What happened next is disputed by just about everybody involved. The CIA says Fowler called to suggest giving Tamraz a little help; Fowler denies making the call. Nevertheless, a second CIA background memo on Tamraz was produced, and this one omitted at least some of the damaging information contained in the first. It was sent to Sheila Heslin at the NSC, and according to CIA sources, Fowler paved the way with a call to Heslin in which he suggested that she ““review’’ her recommendation on the pipeline project and said she ““would be getting material from the CIA that would help her change her opinion.’’ (Fowler denies making the call.) Appalled at the political intrusion in the policy process, Heslin told a superior, Nancy Soderberg, who called Fowler and chewed him out. She also took her complaint to the NSC’s legal counsel, who reported it to the CIA.

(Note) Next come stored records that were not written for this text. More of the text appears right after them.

Relaxed point defects in Ag2CdSnTe2Se2 (Fmm2)

Each is one defect in a periodic cell, named by the atoms that it adds and removes. Nearby atoms may have rearranged, and its site needn't be the most stable one. Unless it was free, the lattice is the bulk crystal's, which may come from another functional.

One Ag vacancy (Ag11Cd6Se12Sn6Te12, charge -1), relaxed in r2SCAN+rVV10:
47
Lattice="-4.3257 8.9173 6.2887 -4.3257 8.9173 -6.2887 -8.6515 -8.9173 0" pbc="T T T"
Ag -6.489 6.688 -6.258
Se -10.673 0.17 -4.998
Se -10.958 4.28 -5.009
Se -6.42 4.42 -4.908
Se -6.555 8.948 -4.904
Cd -12.879 0.038 -3.482
Cd -8.754 4.422 -3.493
Sn -8.697 -0.031 -3.372
Sn -12.933 4.484 -3.379
Sn -4.347 4.468 -3.354
Sn -8.633 8.908 -3.352
Te -8.612 -2.23 -1.684
Te -8.648 2.192 -1.71
Te -12.977 2.268 -1.706
Te -4.266 2.267 -1.68
Te -13.014 6.682 -1.692
Te -8.647 6.666 -1.727
Te -4.327 6.705 -1.723
Te -8.71 11.109 -1.682
Ag -2.003 2.239 -0.1
Ag -10.977 11.123 -0.097
Ag -10.809 -2.244 0.001
Ag -10.814 2.23 0.035
Ag -6.473 2.231 -0.012
Ag -10.823 6.701 -0.005
Ag -6.49 6.691 0.02
Ag -6.51 11.151 -0.013
Ag -6.474 -2.297 0.126
Ag -15.157 6.758 0.12
Se -10.724 -4.483 1.4
Se -10.897 -0.022 1.413
Se -6.415 0.004 1.424
Se -6.577 4.45 1.412
Se -10.73 4.479 1.415
Se -10.904 8.93 1.402
Se -6.395 8.928 1.416
Se -6.56 13.37 1.423
Cd -4.311 4.452 2.883
Cd -8.665 8.928 2.886
Sn -12.972 0.035 2.985
Cd -8.652 0.109 2.963
Cd -12.979 4.351 2.965
Sn -8.655 4.431 2.981
Te -8.666 6.682 4.607
Te -4.309 6.695 4.604
Te -12.69 2.147 4.723
Te -8.932 2.312 4.717

One Cd vacancy (Ag12Cd5Se12Sn6Te12, charge -2), relaxed in r2SCAN+rVV10:
47
Lattice="-4.3257 8.9173 6.2887 -4.3257 8.9173 -6.2887 -8.6515 -8.9173 0" pbc="T T T"
Ag -10.806 2.154 -6.176
Ag -6.5 6.784 -6.171
Se -10.902 4.46 -4.859
Se -6.397 4.463 -4.863
Se -10.773 0.014 -4.717
Se -6.524 8.918 -4.714
Sn -8.635 0.002 -3.399
Cd -8.65 4.462 -3.38
Sn -8.666 8.922 -3.395
Sn -12.975 4.364 -3.265
Sn -4.33 4.552 -3.267
Te -12.996 1.98 -1.971
Te -4.306 6.931 -1.96
Te -8.655 -2.202 -1.695
Te -8.663 2.189 -1.679
Te -4.272 2.272 -1.675
Te -13.033 6.643 -1.67
Te -8.632 6.73 -1.675
Te -8.648 11.121 -1.686
Ag -10.971 -2.254 -0.088
Ag -11.001 2.233 -0.116
Ag -6.305 6.681 -0.103
Ag -6.326 11.18 -0.093
Ag -6.487 -2.237 0.009
Ag -6.474 2.243 -0.006
Ag -10.831 6.671 -0.011
Ag -10.821 11.157 0.018
Ag -2.163 2.152 0.131
Ag -15.15 6.779 0.135
Se -10.698 -4.43 1.398
Se -10.925 -0.004 1.372
Se -6.477 0.004 1.405
Se -10.752 4.418 1.375
Se -6.549 4.492 1.38
Se -10.821 8.908 1.4
Se -6.371 8.922 1.372
Se -6.605 13.351 1.393
Cd -8.708 -0.018 2.901
Cd -13.016 4.457 2.882
Sn -8.654 4.46 2.911
Cd -4.289 4.465 2.889
Cd -8.593 8.938 2.896
Sn -12.976 0.003 2.959
Te -12.973 2.21 4.635
Te -8.682 2.263 4.599
Te -8.615 6.657 4.6
Te -4.329 6.711 4.636

One Sn vacancy (Ag12Cd6Se12Sn5Te12, charge -4), relaxed in r2SCAN+rVV10:
47
Lattice="-4.3257 8.9173 6.2887 -4.3257 8.9173 -6.2887 -8.6515 -8.9173 0" pbc="T T T"
Se -10.736 -0.003 -4.942
Se -10.907 4.444 -4.905
Se -6.398 4.467 -4.897
Se -6.563 8.922 -4.943
Cd -12.977 0.002 -3.41
Cd -8.655 4.464 -3.435
Sn -8.689 -0.022 -3.348
Sn -13 4.45 -3.336
Sn -4.303 4.471 -3.332
Sn -8.61 8.941 -3.346
Te -8.695 -2.287 -1.761
Te -8.614 11.207 -1.761
Te -8.669 2.223 -1.699
Te -4.306 2.252 -1.67
Te -12.993 6.668 -1.675
Te -8.613 6.697 -1.694
Te -12.982 2.248 -1.639
Te -4.314 6.673 -1.636
Ag -1.976 2.31 -0.062
Ag -15.318 6.617 -0.051
Ag -6.539 -2.221 -0.025
Ag -6.486 2.268 0.028
Ag -10.811 6.655 0.015
Ag -10.773 11.141 -0.021
Ag -10.751 -2.05 0.118
Ag -10.792 2.078 0.113
Ag -6.498 6.863 0.132
Ag -6.558 10.981 0.108
Se -10.751 -4.42 1.418
Se -6.391 0.001 1.423
Se -10.734 4.431 1.431
Se -6.564 4.495 1.427
Se -10.905 8.913 1.419
Se -6.547 13.34 1.421
Se -11.03 0.011 1.592
Se -6.259 8.93 1.602
Cd -8.767 -0.007 2.758
Cd -8.53 8.935 2.756
Cd -12.977 4.17 3.049
Sn -8.65 4.461 2.965
Cd -4.328 4.748 3.048
Te -13.012 1.836 4.404
Te -4.295 7.068 4.426
Te -8.662 2.231 4.613
Te -8.644 6.691 4.61
Ag -11.011 2.254 6.158
Ag -6.311 6.666 6.171

One Sn vacancy (Ag12Cd6Se12Sn5Te12, charge -3, atomic moments summing to 0.7 μB), relaxed in r2SCAN+rVV10:
47
Lattice="-4.3257 8.9173 6.2887 -4.3257 8.9173 -6.2887 -8.6515 -8.9173 0" pbc="T T T"
Se -10.737 -0.017 -4.918
Se -10.922 4.455 -4.904
Se -6.389 4.464 -4.899
Se -6.56 8.933 -4.936
Sn -8.677 -0.04 -3.356
Cd -8.657 4.463 -3.432
Cd -4.329 8.919 -3.389
Sn -8.618 8.96 -3.361
Sn -13.003 4.448 -3.321
Sn -4.308 4.47 -3.315
Te -8.69 -2.308 -1.748
Te -8.66 2.198 -1.708
Te -4.3 2.256 -1.672
Te -12.999 6.667 -1.684
Te -8.633 6.722 -1.701
Te -8.624 11.225 -1.747
Te -12.978 2.248 -1.629
Te -4.32 6.671 -1.628
Ag -6.678 -6.668 -0.083
Ag -1.942 2.313 -0.082
Ag -15.324 6.616 -0.053
Ag -10.62 15.581 -0.096
Ag -6.525 -2.215 -0.033
Ag -6.481 2.274 0.021
Ag -10.824 6.648 0.014
Ag -10.794 11.139 -0.03
Ag -10.757 -2.043 0.115
Ag -10.783 2.071 0.11
Ag -6.51 6.874 0.127
Ag -6.55 10.965 0.108
Se -10.738 -4.423 1.397
Se -6.393 0.007 1.412
Se -10.729 4.422 1.43
Se -6.579 4.505 1.419
Se -10.905 8.909 1.409
Se -6.574 13.335 1.4
Se -11.024 0.008 1.602
Se -6.264 8.93 1.627
Cd -8.755 -0.005 2.763
Cd -8.546 8.934 2.767
Cd -12.993 4.17 3.006
Sn -8.653 4.467 2.978
Cd -4.329 4.751 3.004
Te -12.965 1.782 4.403
Te -4.297 7.122 4.425
Te -8.684 2.239 4.611
Te -8.629 6.686 4.615

One interstitial Se atom (Ag12Cd6Se13Sn6Te12, charge -2), loosely relaxed in r2SCAN+rVV10:
49
Lattice="-4.3257 8.9173 6.2887 -4.3257 8.9173 -6.2887 -8.6515 -8.9173 0" pbc="T T T"
Ag -6.606 6.684 -6.164
Se -10.154 4.226 -5.273
Se -6.314 4.424 -4.876
Se -6.526 8.885 -4.771
Se -10.692 -0.075 -4.738
Sn -12.876 3.695 -4.38
Sn -4.245 4.398 -3.356
Se -12.003 6.002 -3.412
Cd -8.509 4.453 -3.299
Sn -8.629 8.907 -3.267
Cd -12.944 0.01 -3.221
Sn -8.615 -0.021 -3.183
Te -12.916 2.366 -1.772
Te -4.182 2.23 -1.686
Te -4.392 6.591 -1.708
Te -8.73 6.702 -1.581
Te -8.678 11.092 -1.573
Te -8.621 -2.244 -1.512
Te -8.559 2.208 -1.545
Te -13.114 7.098 -1.298
Ag -14.87 10.81 -0.152
Ag -6.4 11.211 -0.071
Ag -10.902 -2.238 0.027
Ag -10.821 2.372 -0.008
Ag -6.305 2.355 0.035
Ag -6.54 6.779 0.047
Ag -10.957 11.141 -0.002
Ag -6.387 -2.3 0.127
Ag -2.17 2.237 0.226
Ag -15.378 6.606 0.179
Ag -10.862 6.824 0.232
Se -10.947 0.052 1.315
Se -6.21 0.079 1.301
Se -6.663 4.541 1.407
Se -6.299 8.998 1.388
Se -15.082 4.402 1.498
Se -10.801 4.529 1.472
Se -2.503 4.533 1.458
Se -10.856 9.058 1.586
Cd -8.615 -0.229 2.566
Cd -8.515 8.939 2.87
Sn -12.918 0.007 3
Sn -8.7 4.447 2.982
Cd -4.54 4.448 3.021
Cd -12.925 4.413 3.085
Te -8.532 2.064 4.297
Te -8.637 6.712 4.546
Te -4.445 6.724 4.687
Te -12.939 2.14 4.784

One interstitial Te atom (Ag12Cd6Se12Sn6Te13, charge -2), loosely relaxed in r2SCAN+rVV10:
49
Lattice="-4.3257 8.9173 6.2887 -4.3257 8.9173 -6.2887 -8.6515 -8.9173 0" pbc="T T T"
Ag -10.735 2.358 -6.175
Se -10.643 0.039 -4.857
Se -10.904 4.546 -4.756
Se -6.396 4.55 -4.772
Se -6.535 9.224 -4.497
Cd -12.805 -0.231 -3.342
Sn -8.575 0.021 -3.287
Sn -4.385 4.226 -3.254
Cd -8.63 4.481 -3.315
Sn -12.935 4.253 -3.22
Sn -8.693 8.983 -3.091
Te -4.196 1.891 -1.757
Te -4.23 6.471 -1.652
Te -12.983 1.997 -1.646
Te -8.579 2.214 -1.592
Te -13.089 6.502 -1.634
Te -8.505 -2.105 -1.466
Te -8.678 6.698 -1.509
Te -8.654 11.183 -1.42
Ag -2.263 -1.156 -0.235
Ag -10.799 1.995 0.018
Ag -6.286 2.183 -0.034
Ag -6.411 6.635 0.043
Ag -11.012 11.35 -0.017
Ag -10.737 -2.36 0.061
Ag -2.153 2.293 0.052
Ag -15.206 6.684 0.141
Ag -10.925 6.712 0.129
Ag -6.4 11.232 0.139
Ag -6.33 -1.938 0.294
Se -11.482 4.339 1.041
Se -6.117 4.41 1.34
Se -10.968 9.065 1.297
Se -6.225 8.904 1.362
Se -10.862 -0.14 1.465
Se -10.7 -4.493 1.568
Se -6.633 13.389 1.555
Se -6.445 0.185 1.688
Sn -8.752 3.626 1.849
Cd -8.558 8.726 2.632
Sn -12.9 0.059 3.013
Cd -8.74 -0.112 3.13
Cd -4.254 4.491 3.101
Cd -13.051 4.588 3.071
Te -9.435 6.121 3.123
Te -8.749 2.276 4.473
Te -12.93 2.257 4.704
Te -4.392 6.824 4.737
Te -8.373 5.854 5.638

One interstitial Ag atom (Ag13Cd6Se12Sn6Te12, charge +1), relaxed in r2SCAN+rVV10:
49
Lattice="-4.3257 8.9173 6.2887 -4.3257 8.9173 -6.2887 -8.6515 -8.9173 0" pbc="T T T"
Se -10.712 0.056 -4.858
Se -10.938 4.378 -4.881
Se -6.379 4.459 -4.911
Se -6.515 8.919 -4.941
Cd -12.966 -0.003 -3.401
Sn -13.09 4.372 -3.358
Cd -8.588 4.412 -3.409
Sn -8.538 9.008 -3.352
Sn -8.613 -0.022 -3.349
Sn -4.333 4.436 -3.319
Ag -10.816 6.672 -3.23
Te -8.628 -2.207 -1.671
Te -12.971 2.217 -1.662
Te -8.724 2.188 -1.698
Te -4.328 2.2 -1.713
Te -13.232 6.632 -1.696
Te -8.413 6.75 -1.679
Te -4.331 6.663 -1.698
Te -8.654 11.17 -1.666
Ag -10.832 6.689 -0.288
Ag -6.528 2.29 -0.106
Ag -10.813 -2.217 -0.013
Ag -2.167 2.225 -0.019
Ag -6.492 11.147 0.008
Ag -6.485 -2.231 0.092
Ag -10.844 2.278 0.097
Ag -10.784 11.105 0.098
Ag -15.343 6.713 0.242
Ag -6.294 6.669 0.232
Se -10.785 -4.467 1.343
Se -10.725 4.555 1.338
Se -10.907 8.822 1.333
Se -10.925 0.003 1.373
Se -6.357 0.064 1.414
Se -6.59 4.402 1.419
Se -6.402 8.952 1.433
Se -6.576 13.34 1.433
Cd -8.695 8.88 2.849
Cd -8.715 0.055 2.872
Cd -12.942 4.506 2.853
Sn -8.689 4.484 2.935
Cd -4.339 4.475 2.878
Sn -12.973 0.029 2.967
Te -12.977 2.262 4.576
Te -8.573 2.271 4.587
Te -8.672 6.67 4.611
Te -4.315 6.716 4.589
Ag -10.775 2.158 6.173
Ag -6.492 6.681 6.269

One interstitial Cd atom (Ag12Cd7Se12Sn6Te12, charge +1, atomic moments summing to 0.6 μB), relaxed in r2SCAN+rVV10:
49
Lattice="-4.3257 8.9173 6.2887 -4.3257 8.9173 -6.2887 -8.6515 -8.9173 0" pbc="T T T"
Se -6.412 8.932 -4.988
Se -10.694 0.079 -4.858
Se -6.314 4.446 -4.949
Se -10.874 4.428 -4.807
Cd -12.926 -0.018 -3.398
Sn -13.197 4.295 -3.394
Cd -8.451 4.309 -3.422
Sn -8.434 9.067 -3.381
Sn -8.606 -0.043 -3.342
Sn -4.304 4.42 -3.308
Cd -10.82 6.682 -3.25
Te -8.668 -2.225 -1.659
Te -8.726 2.155 -1.672
Te -4.35 2.17 -1.711
Te -13.244 6.66 -1.723
Te -8.399 6.713 -1.709
Te -4.392 6.66 -1.7
Te -12.979 2.162 -1.627
Te -8.653 11.207 -1.64
Ag -10.83 6.691 -0.29
Ag -2.167 2.231 -0.065
Ag -6.533 2.268 -0.089
Ag -10.874 -2.207 -0.031
Ag -6.485 -2.232 0.009
Ag -6.497 11.155 0.015
Ag -10.855 2.316 0.099
Ag -10.775 11.073 0.1
Ag -15.332 6.723 0.278
Ag -6.309 6.673 0.278
Se -10.98 0.022 1.339
Se -2.249 4.451 1.291
Se -10.729 4.576 1.341
Se -10.904 8.806 1.335
Se -6.613 4.387 1.419
Se -6.428 8.964 1.445
Se -6.545 13.344 1.442
Se -6.403 0.029 1.484
Cd -8.704 8.868 2.846
Cd -8.84 0.146 2.865
Cd -12.93 4.507 2.853
Sn -8.698 4.499 2.945
Cd -4.383 4.477 2.878
Sn -4.344 8.952 2.979
Te -12.953 2.281 4.584
Te -8.571 2.297 4.616
Te -8.629 6.683 4.623
Te -4.262 6.707 4.587
Ag -10.767 2.194 6.198
Ag -6.436 6.682 6.259

Se in place of one Ag atom (Ag11Cd6Se13Sn6Te12, charge +1), loosely relaxed in r2SCAN+rVV10:
48
Lattice="-4.3257 8.9173 6.2887 -4.3257 8.9173 -6.2887 -8.6515 -8.9173 0" pbc="T T T"
Ag -6.484 6.685 -6.262
Se -10.641 0.175 -4.758
Se -6.471 4.465 -4.837
Se -6.519 8.897 -4.839
Se -10.977 4.365 -4.728
Cd -12.895 0.002 -3.358
Cd -8.722 4.417 -3.324
Sn -4.362 4.456 -3.33
Sn -8.63 8.897 -3.327
Sn -8.651 -0.039 -3.189
Sn -12.998 4.46 -3.181
Te -4.121 2.239 -1.68
Te -4.285 6.649 -1.673
Te -8.685 6.706 -1.667
Te -8.868 11.114 -1.678
Te -8.545 -2.294 -1.595
Te -13.089 2.213 -1.59
Te -8.54 2.195 -1.581
Te -13.089 6.704 -1.576
Ag -10.819 2.231 -0.086
Ag -10.764 -2.266 0.019
Ag -6.302 2.257 0.001
Ag -10.861 6.724 0.017
Ag -6.483 6.707 -0.043
Ag -6.684 11.143 -0.012
Ag -6.448 -2.354 0.227
Ag -2.018 2.24 0.154
Ag -10.985 11.126 0.153
Ag -15.187 6.87 0.265
Se -10.929 0.003 1.337
Se -10.705 4.447 1.337
Se -6.668 13.401 1.332
Se -6.336 -0.003 1.356
Se -6.498 4.497 1.37
Se -6.472 8.905 1.38
Se -10.704 -4.446 1.491
Se -10.93 8.892 1.492
Cd -8.637 -0.286 2.694
Cd -13.015 4.695 2.677
Sn -8.61 4.588 2.838
Sn -4.366 8.753 2.847
Cd -4.303 4.473 2.935
Cd -8.682 8.88 2.933
Te -8.519 2.159 4.305
Te -13.138 2.27 4.3
Te -8.682 6.638 4.668
Te -4.273 6.711 4.678
Se -10.823 2.406 5.385

Te in place of one Ag atom (Ag11Cd6Se12Sn6Te13, charge +3), relaxed in r2SCAN+rVV10:
48
Lattice="-4.3257 8.9173 6.2887 -4.3257 8.9173 -6.2887 -8.6515 -8.9173 0" pbc="T T T"
Ag -6.494 6.685 -6.267
Se -10.764 -0.214 -4.874
Se -6.328 4.494 -4.87
Se -10.866 4.688 -4.852
Se -6.65 8.875 -4.873
Cd -8.511 4.516 -3.357
Cd -4.453 8.853 -3.378
Sn -8.6 0.026 -3.332
Sn -13.051 4.429 -3.317
Sn -4.269 4.459 -3.309
Sn -8.716 8.911 -3.316
Te -8.701 -2.16 -1.676
Te -13.009 2.201 -1.722
Te -8.623 2.243 -1.712
Te -4.241 2.197 -1.724
Te -12.951 6.618 -1.666
Te -8.739 11.168 -1.729
Te -8.689 6.725 -1.643
Te -4.283 6.65 -1.647
Ag -6.489 -2.075 -0.088
Ag -10.821 2.232 -0.1
Ag -6.425 2.2 -0.054
Ag -15.159 6.525 -0.062
Ag -6.559 11.163 -0.063
Te -6.483 -6.648 -0.002
Ag -6.484 6.69 -0.012
Ag -10.809 -2.149 0.084
Ag -10.83 6.609 0.069
Ag -2.285 2.24 0.209
Ag -10.698 11.131 0.209
Se -6.593 4.438 1.318
Se -6.386 8.935 1.329
Se -10.747 -4.395 1.394
Se -6.464 0.039 1.423
Se -10.892 0.091 1.406
Se -10.746 4.368 1.403
Se -10.89 8.846 1.39
Se -6.524 13.316 1.422
Cd -4.377 4.496 2.837

Sn 16.504 3.148 9.474
Sn 18.303 6.303 9.454
Sn 1.686 3.084 9.607
Sn 9.152 16.014 9.608
S -9.401 18.106 10.428
S 7.323 2.122 10.841
S 5.497 5.307 10.829
S 9.136 5.298 10.844
S 0.011 8.463 10.839
S 3.671 8.455 10.8
S 7.309 8.457 10.808
S 10.958 8.454 10.844
S -5.481 11.615 10.846
S -1.822 11.623 10.827
S 1.839 11.616 10.811
S 5.492 11.61 10.799
S 9.131 11.602 10.83
S 12.802 11.613 10.842
S -7.292 14.758 10.844
S -3.66 14.79 10.813
S 0.002 14.783 10.826
S 3.656 14.775 10.838
S -5.448 17.952 10.844
S -1.821 17.955 10.845
S 3.728 2.106 10.873
S 10.963 2.122 10.869
S 14.601 2.132 10.916
S -1.848 5.319 10.901
S 1.866 5.328 10.881
S 12.781 5.298 10.879
S 16.432 5.304 10.917
S -3.663 8.471 10.866
S 14.622 8.46 10.87
S 7.298 14.736 10.881
S 11.018 14.733 10.874
S 1.811 17.952 10.865
S 5.448 17.957 10.9
S 18.244 2.144 11
S -0.046 2.271 11.095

One issue here is propriety: did the CIA succumb to political pressure on behalf of a campaign contributor and longtime asset? That is what the agency’s inspector general, on the orders of Director-designate George Tenet, is trying to find out. Heslin, now on maternity leave, has said she never asked for the second memo on Tamraz–and if that is true, someone at the CIA may have crossed the ethical line by responding to pressure from Fowler. CIA sources say there is ““preliminary’’ evidence that Heslin asked for the second memo. They also say the agency’s lawyers sanitized this report for fear of libeling Tamraz. Both reports came from a division of the CIA’s operations directorate that was headed by a much-decorated agency veteran, William Lofgren. In December, NEWSWEEK has learned, Lofgren and his staff smelled trouble and wrote a report on the controversy for the then Director John Deutch–but Deutch’s office has no record of it. The implication, to Lofgren’s friends in the agency, is that Lofgren is the fall guy for the high command’s failure to investigate whether the DNC had tried to manipulate the agency.
But NSC officials think someone in Lofgren’s section fabricated the story that Heslin ordered the second report to cover up the fact that they had violated CIA rules against yielding to political influence. In any event, Lofgren has since resigned from the CIA–and briefly went to work for Roger Tamraz as a consultant. Now the campaign-money mess is, as George Tenet says, ““extremely serious’’ for the agency. It may be for Bill Clinton as well.